EXCERPT »
>>>
You are viewing a plain text version of this content. The canonical link for it is here.
Posted to solr-user@lucene.apache.org by Pradeep Pujari <Pr...@rocketmail.com> on 2011/07/28 19:43:00 UTC
ShingleFilterFactory class error
Hi,
I am trying to create shingles with minShingleSize = 10, but it also returns bi-grams too. Heres is my schema defn
<filter class="solr.ShingleFilterFactory" minShingleSize="10" maxShingleSize="25"
outputUnigrams="false" outputUnigramsIfNoShingles="false" tokenSeparator=" "/>
For the input String "Apple - iPad 3G Wi-Fi - 32GB", it breaks into
"Apple -"
"- iPad "
My understaing that it should be 10-gram token.
Is it bug or any configuration is to be added.
Thank you in advance.
Pradeep
RE: ShingleFilterFactory class error
Posted by Steven A Rowe <sa...@syr.edu>.
Pradeep,
As indicated on the wiki <http://wiki.apache.org/solr/AnalyzersTokenizersTokenFilters#solr.ShingleFilterFactory>, the minShingleSize option is not available in Solr versions prior to 3.1.
What version of Solr are you using?
(By the way, I am only replying on solr-user@lucene.apache.org mailing list - the dev@lucene.apache.org mailing list is for the development of Lucene/Solr, not for questions about using the products; please ask first on solr-user@lucene.apache.org, if you think you have found a bug. If you don't get an answer in a day or two, then it makes sense to escalate to dev@lucene.apache.org.)
Steve
> -----Original Message-----
> From: Pradeep Pujari [mailto:Pradeepp@rocketmail.com]
> Sent: Thursday, July 28, 2011 1:43 PM
> To: solr-user@lucene.apache.org
> Subject: ShingleFilterFactory class error
>
> Hi,
>
> I am trying to create shingles with minShingleSize = 10, but it also
> returns bi-grams too. Heres is my schema defn
>
> <filter class="solr.ShingleFilterFactory" minShingleSize="10"
> maxShingleSize="25"
> outputUnigrams="false" outputUnigramsIfNoShingles="false"
> tokenSeparator=" "/>
>
>
> For the input String "Apple - iPad 3G Wi-Fi - 32GB", it breaks into
> "Apple -"
> "- iPad "
>
> My understaing that it should be 10-gram token.
>
> Is it bug or any configuration is to be added.
>
> Thank you in advance.
> Pradeep
<<<
Answer these short questions from the thread about the ShingleFilterFactory class error.
1. What value does the schema definition give for maxShingleSize?
2. According to the reply, the minShingleSize option is not available in Solr versions prior to which one?
3. Which mailing list does the reply say is for the development of Lucene/Solr?

MATERIAL PROVIDED »
>>>
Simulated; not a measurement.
{"formula": "Rb3CaHg2Cl9", "space_group": "P-3m1", "property": "orbital make-up of the electronic states", "method": {"name": "r²SCAN+rVV10, with Löwdin's projections of the states", "program": "our DFT code", "known_error": "In our tests on 61 crystals, our DFT code and VASP agreed within 0.05 eV on a centre and 1 point on a share nine times in ten, but another choice of orbitals often changes a share by 10 to 60% of itself, and typically moves a centre by 0.1 eV, or by 0.3 for an early metal's d and 0.7 for a metal's p."}, "notes": ["Our DFT code projects the states on free atoms' orbitals, made orthogonal by Löwdin's method, and our own script averages over energy, so counts and shares are approximate.", "A shell's centre is the mean energy of the middle 80% of its filled states, over all its element's atoms, and its marks are the means around their 10% and 90% points. Its count includes its share of the bonds, so a formally empty shell has one too.", "Energies are from the valence-band top, and states are counted down to −17 eV. A shell may have gaps between its marks, so its centre is a mean and needn't be a level. Weight in a distant band can pull a mark far out, and the centre too.", "The shares of the highest filled and the lowest empty state are means over any states that are degenerate with them. Those within 0.3 eV can differ, since a flatter band nearby can outweigh that state.", "The empty d shell of Ca is projected on for the shares, and not for the counts.", "The d shell of Ca is wide enough to take in part of the neighbours' states, so its weight in the filled states can be too high.", "These states are calculated without spin–orbit coupling, which would split Hg 5d and Rb 4p.", "The remaining notes are on the crystal's structure and ground state.", "The gap of a halide in r²SCAN+rVV10 is typically 25 to 35% too narrow, by our tests."], "caution": "Some of these results are doubtful; see the notes after them.", "structure": {"cell": {"a": 7.46, "c": 9.142}, "sites": [["Rb", "1a", 0, 0, 0], ["Rb", "2d", "1/3", "2/3", 0.3266], ["Ca", "1b", 0, 0, 0.5], ["Hg", "2d", "1/3", "2/3", 0.8349], ["Cl", "3e", 0.5, 0, 0], ["Cl", "6i", 0.1676, 0.8324, 0.6687]], "relaxed_in": "r²SCAN+rVV10", "starting_structure": "a calculated one from the Alexandria database"}, "values": {"filled_shells": {"Rb 4p": {"electrons_per_atom": 6.0, "centre_eV": -9.3, "lower_mark_eV": -9.3, "upper_mark_eV": -9.3}, "Hg 5d": {"electrons_per_atom": 10.0, "centre_eV": -5.38, "lower_mark_eV": -6.0, "upper_mark_eV": -3.4}, "Cl 3p": {"electrons_per_atom": 5.7, "centre_eV": -1.59, "lower_mark_eV": -3.7, "upper_mark_eV": -0.7}}, "shares_within_0.3_eV_of_the_valence_band_top_percent": {"Cl 3p": 78, "Hg 5d": 18, "Ca 3d": 1, "the rest": 2}, "shares_within_0.3_eV_of_the_conduction_band_bottom_percent": {"Cl 3p": 20, "the rest": 80}, "shares_of_the_highest_filled_state_percent": {"Cl 3p": 81, "Hg 5d": 18, "the rest": 1}, "shares_of_the_lowest_empty_state_percent": {"Cl 3p": 15, "the rest": 85}}, "ground_state": {"method": "r²SCAN+rVV10", "program": "our DFT code", "energy_above_hull_meV_per_atom": 43, "magnetic_order": "none"}, "notes_on_the_results": {"notes": ["The highest energy at which Rb 4p holds most of the states is −9.24 eV, and the next band begins 3.15 eV above that.", "The rest of the states lies in shells that aren't named, such as most elements' outer s, or in no orbital, as between the atoms. At the conduction-band bottom it is so large that the named shells are a poor description. Most metals' empty p shells aren't projected on, so their neighbours' counts and shares take in part of that weight."]}, "run_times": {"this_property": ["Our DFT code, r²SCAN+rVV10 single point with density of states, 2 runs (15 atoms, 48 k-points, 486-point k-mesh for the density of states): 30 to 34 s each on 16 vCPUs (Intel Xeon).", "Of these, the runs added for the analysis of the shells (methods run: r²SCAN+rVV10) used 9.1 vCPU-minutes.", "Of these, the runs added for the analysis of the band edges (methods run: r²SCAN+rVV10) used 8.0 vCPU-minutes.", "A calculation may also rest on runs that weren't added for it."]}}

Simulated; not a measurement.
{"formula": "MgCdTe2", "space_group": "P-4m2", "property": "point defect", "of": {"defect": "F on Te's site"}, "method": {"name": "HSE06 supercell at one k-point, with the atoms held where r²SCAN+rVV10 left them after a search in PBEsol, and corrected for its size", "program": "VASP 6.6.1, with our DFT code for the band gap and the permittivities, and pydefect 0.10.1 for the correction", "known_error": "Twenty donors' levels were 0.13 eV from measured ones on average, but the eight deeper than 0.1 eV were 0.3 off and the worst 1.2."}, "notes": ["Charges from +1 to −3 were calculated, in a supercell of 48 atoms whose images lie 12.1 Å apart. There, at one mean-value k-point, away from Γ, VASP relaxed 22 defect structures with PBEsol, and then, with r²SCAN+rVV10, the best at each charge that the defect held. A relaxation stops, often at its first step in the second functional, once it is predicted to gain under 4 meV more in the first or 8 meV in the second, and that gain is counted. One that runs out of steps may have up to 50 meV left. The size correction (after Kumagai and Oba) uses a static permittivity of 8.6 to 8.7 by axis.", "Only the nearest neighbours are listed, so longer bonds may be left out.", "The remaining notes are on the crystal's structure and ground state.", "The gap in r²SCAN+rVV10 is typically 20 to 30% too narrow, by our tests.", "With spin–orbit coupling a gap in r²SCAN+rVV10 is usually too narrow, so it needn't be nearer the real one than the gap without."], "values": {"host_band_gap_eV": 2.37, "stable_charges": [1, -1], "transition_levels": [{"charges": "+1/-1", "above_valence_band_eV": 1.7, "below_conduction_band_eV": 0.66}]}, "structure": {"cell": {"a": 4.589, "c": 6.454}, "sites": [["Mg", "1a", 0, 0, 0], ["Cd", "1c", 0.5, 0.5, 0.5], ["Te", "2g", 0, 0.5, 0.2445]], "relaxed_in": "r²SCAN+rVV10", "starting_structure": "a calculated one from the Materials Project"}, "ground_state": {"method": "r²SCAN+rVV10", "program": "our DFT code", "energy_above_hull_meV_per_atom": 3, "magnetic_order": "none"}, "notes_on_the_results": {"notes": ["VASP then ran HSE06 on four of the defect's structures and on the perfect cell, with the atoms held. Those are the states that were stable in r²SCAN or might become so, and the hybrid hasn't tested any other charge. The valence-band top is the perfect cell's highest level, moved by r²SCAN's step from its k-point to the true top, and the gap of 2.4 eV is HSE06's by our DFT code. These values leave out spin–orbit coupling, which narrows the ground state's gap by 0.25 eV.", "As the Fermi level rises through the gap, the defect's charge goes from +1 to −1. (+1/−1) lies 1.70 eV above the valence-band top and 0.66 eV below the conduction-band bottom. It takes more than one electron at once (negative U), and there the charge 0 lies 0.46 eV higher.", "Counting from the valence-band top, the study from r²SCAN+rVV10's energies, in the same gap, has (+1/−1) at 1.50 eV.", "At a charge of +1, it has 2 Mg at 1.92 Å, where Te had 2 Mg at 2.78 Å and 2 Cd at 2.83 Å (of which 2 Cd are now 4.22 to 4.46 Å away), and lies 1.1 Å off the site, and 2 Cd atoms have moved 0.7 to 0.8 Å away from the defect's site. At a charge of −1, it has 2 Mg at 1.90 Å, where Te had 2 Mg at 2.78 Å and 2 Cd at 2.83 Å (of which 2 Cd are now 3.48 Å away), and lies 1.5 Å off the site, and 2 Cd atoms have moved 0.9 Å towards the defect's site."]}, "run_times": {"this_property": ["Our DFT code, r²SCAN single point, 2 runs (4 atoms): 6 s (64 k-points) and 6 s (256 k-points) on 4 vCPUs (AMD EPYC).", "Our DFT code, r²SCAN single point with band energies, 3 runs (4 atoms): from 4 s (245 k-points, bands at 4 k-points) to 9 s (64 k-points, bands at 66 k-points) on 4 vCPUs, summing to 19 s.", "Our DFT code, HSE06 single point with band energies (4 atoms, 64 k-points, bands at 1 k-point): 11 s on 16 vCPUs (AMD EPYC).", "Our DFT code, r²SCAN DFPT Γ-point phonons, permittivity and Born charges with their ground state (4 atoms, 108 k-points, further k-points of its own for the field's response): 1.9 min on 4 vCPUs (Intel Xeon Platinum 8259CL).", "pydefect, finite-size charge corrections, 29 runs: 2 to 4 s each on 4 vCPUs, summing to 66 s.", "Its runs, timed or not, include those on the perfect crystal, and the semilocal search for the defect's structures."]}}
<<<
OUTPUT FOR THIS EXERCISE »
1. 25
2. 3.1
3. dev@lucene.apache.org